Exemplary embodiments are intended to cover all alternatives, modifications, and equivalents as may be included within the spirit and scope of the apparatus and systems as described herein.

The modifier “about” used in connection with a quantity is inclusive of the stated value and has the meaning dictated by the context (for example, it includes at least the degree of error associated with the measurement of the particular quantity). When used with a specific value, it should also be considered as disclosing that value.

Reference is made to the drawings to accommodate understanding of systems for ink-based digital printing, and ink-based digital printing system dampening fluid delivery/recovery systems. In the drawings, like reference numerals are used throughout to designate similar or identical elements. The drawings depict various embodiments of illustrative systems for depositing dampening fluid on a reimageable surface of an imaging member for ink-based digital printing.

In embodiments, the disclosed dampening fluid vapor deposition systems may include a supply manifold. The supply manifold may include a manifold connected dampening fluid vapor supply chamber. The supply manifold may include a supply channel that may be configured to enable flow of dampening fluid vapor from the manifold connected dampening fluid vapor supply chamber to the supply channel for ultimate delivery to the supply manifold. In particular, the manifold connected deposition fluid vapor supply chamber may include an interior portion that contains dampening fluid. The manifold connected dampening fluid vapor supply chamber may be formed in a tube-like shape, for example, and may be configured to communicate with a dampening fluid supply for receiving dampening fluid from the dampening fluid supply and delivering the dampening fluid to the supply manifold for deposition of the dampening fluid on the reimageable surface.

PARTS OF THE EXERCISE:
1/ According to the text on dampening fluid systems, in what shape may the manifold connected dampening fluid vapor supply chamber be formed?
2/ Check these statements against the text on dampening fluid systems and, for each, please answer yes or no, quoting the words that decide it: (a) The modifier "about" leaves out the stated value. (b) Like reference numerals in the drawings mark similar or identical elements. (c) The drawings show only one embodiment.

RECORD SET:
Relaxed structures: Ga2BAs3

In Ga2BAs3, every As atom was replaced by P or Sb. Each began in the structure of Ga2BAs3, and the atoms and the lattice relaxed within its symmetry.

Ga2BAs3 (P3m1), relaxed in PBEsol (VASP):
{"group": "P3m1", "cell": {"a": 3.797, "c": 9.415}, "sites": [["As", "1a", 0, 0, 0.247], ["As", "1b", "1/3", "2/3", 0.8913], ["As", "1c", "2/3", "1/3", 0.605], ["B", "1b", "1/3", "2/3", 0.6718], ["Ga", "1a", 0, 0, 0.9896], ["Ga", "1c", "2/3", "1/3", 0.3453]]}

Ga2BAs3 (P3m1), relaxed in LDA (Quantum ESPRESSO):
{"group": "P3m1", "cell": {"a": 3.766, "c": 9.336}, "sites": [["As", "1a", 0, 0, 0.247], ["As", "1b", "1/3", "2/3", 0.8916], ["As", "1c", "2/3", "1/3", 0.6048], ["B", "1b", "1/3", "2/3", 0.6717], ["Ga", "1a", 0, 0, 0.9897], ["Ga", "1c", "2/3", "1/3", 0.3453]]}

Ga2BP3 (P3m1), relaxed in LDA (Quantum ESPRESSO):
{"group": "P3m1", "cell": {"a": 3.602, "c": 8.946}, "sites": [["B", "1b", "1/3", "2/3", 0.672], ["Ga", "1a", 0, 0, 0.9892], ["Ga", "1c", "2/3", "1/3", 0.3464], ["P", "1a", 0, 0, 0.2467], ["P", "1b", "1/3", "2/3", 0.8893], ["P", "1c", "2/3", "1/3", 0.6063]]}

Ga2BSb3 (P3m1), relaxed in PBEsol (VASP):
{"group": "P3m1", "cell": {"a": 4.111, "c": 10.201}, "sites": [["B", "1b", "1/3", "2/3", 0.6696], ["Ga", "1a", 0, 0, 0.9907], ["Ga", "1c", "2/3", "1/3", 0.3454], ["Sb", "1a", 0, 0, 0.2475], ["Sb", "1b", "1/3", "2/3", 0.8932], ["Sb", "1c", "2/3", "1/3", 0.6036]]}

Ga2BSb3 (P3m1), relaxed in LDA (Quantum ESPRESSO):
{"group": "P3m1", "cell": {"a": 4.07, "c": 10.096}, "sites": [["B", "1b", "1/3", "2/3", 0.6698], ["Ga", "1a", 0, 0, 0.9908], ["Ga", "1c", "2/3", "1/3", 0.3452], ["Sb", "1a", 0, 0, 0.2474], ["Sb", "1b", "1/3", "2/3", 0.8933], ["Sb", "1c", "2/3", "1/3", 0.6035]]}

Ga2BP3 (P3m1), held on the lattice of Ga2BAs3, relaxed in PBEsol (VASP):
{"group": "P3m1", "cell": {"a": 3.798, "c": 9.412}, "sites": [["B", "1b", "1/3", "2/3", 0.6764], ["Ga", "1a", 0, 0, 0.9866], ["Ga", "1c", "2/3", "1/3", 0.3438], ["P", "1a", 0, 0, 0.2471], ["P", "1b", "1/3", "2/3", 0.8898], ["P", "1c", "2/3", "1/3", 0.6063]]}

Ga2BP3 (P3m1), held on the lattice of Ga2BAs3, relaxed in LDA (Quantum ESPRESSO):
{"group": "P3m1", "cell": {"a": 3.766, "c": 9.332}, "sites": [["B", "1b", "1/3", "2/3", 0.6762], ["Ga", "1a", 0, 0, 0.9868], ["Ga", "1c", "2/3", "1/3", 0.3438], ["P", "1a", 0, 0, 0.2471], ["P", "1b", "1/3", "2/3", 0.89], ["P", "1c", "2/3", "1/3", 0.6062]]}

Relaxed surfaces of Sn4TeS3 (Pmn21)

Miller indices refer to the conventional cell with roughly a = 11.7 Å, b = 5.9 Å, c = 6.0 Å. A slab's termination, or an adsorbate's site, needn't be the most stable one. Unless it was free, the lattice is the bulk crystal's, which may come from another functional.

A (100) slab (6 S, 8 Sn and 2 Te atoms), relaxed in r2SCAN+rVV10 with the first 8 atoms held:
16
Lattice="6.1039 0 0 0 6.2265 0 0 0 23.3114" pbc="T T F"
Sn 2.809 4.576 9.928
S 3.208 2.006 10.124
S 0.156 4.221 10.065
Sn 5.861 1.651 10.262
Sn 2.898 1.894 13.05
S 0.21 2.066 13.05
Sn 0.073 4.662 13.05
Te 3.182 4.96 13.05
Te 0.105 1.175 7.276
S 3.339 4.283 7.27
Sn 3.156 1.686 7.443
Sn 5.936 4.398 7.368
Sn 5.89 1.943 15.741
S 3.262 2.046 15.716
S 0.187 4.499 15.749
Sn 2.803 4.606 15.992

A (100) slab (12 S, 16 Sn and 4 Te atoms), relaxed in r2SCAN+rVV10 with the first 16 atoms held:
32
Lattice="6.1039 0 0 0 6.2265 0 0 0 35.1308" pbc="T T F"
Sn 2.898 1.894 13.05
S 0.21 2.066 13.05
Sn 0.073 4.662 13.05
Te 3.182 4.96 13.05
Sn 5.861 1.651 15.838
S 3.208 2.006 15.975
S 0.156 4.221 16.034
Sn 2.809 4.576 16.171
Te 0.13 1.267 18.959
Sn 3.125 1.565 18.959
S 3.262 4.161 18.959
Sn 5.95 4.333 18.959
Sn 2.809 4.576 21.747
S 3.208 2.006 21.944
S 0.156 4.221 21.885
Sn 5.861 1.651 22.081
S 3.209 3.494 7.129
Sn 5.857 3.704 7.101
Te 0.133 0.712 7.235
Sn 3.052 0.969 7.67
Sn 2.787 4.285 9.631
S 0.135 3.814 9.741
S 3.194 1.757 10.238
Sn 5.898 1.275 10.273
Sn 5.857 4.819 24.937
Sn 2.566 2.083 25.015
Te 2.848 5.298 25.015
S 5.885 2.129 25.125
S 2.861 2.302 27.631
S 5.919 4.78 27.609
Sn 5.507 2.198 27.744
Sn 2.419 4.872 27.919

RESPONSES BY TASK:
1/ A tube-like shape.

2/ (a) No: "is inclusive of the stated value". (b) Yes: "like reference numerals are used throughout to designate similar or identical elements". (c) No: "The drawings depict various embodiments".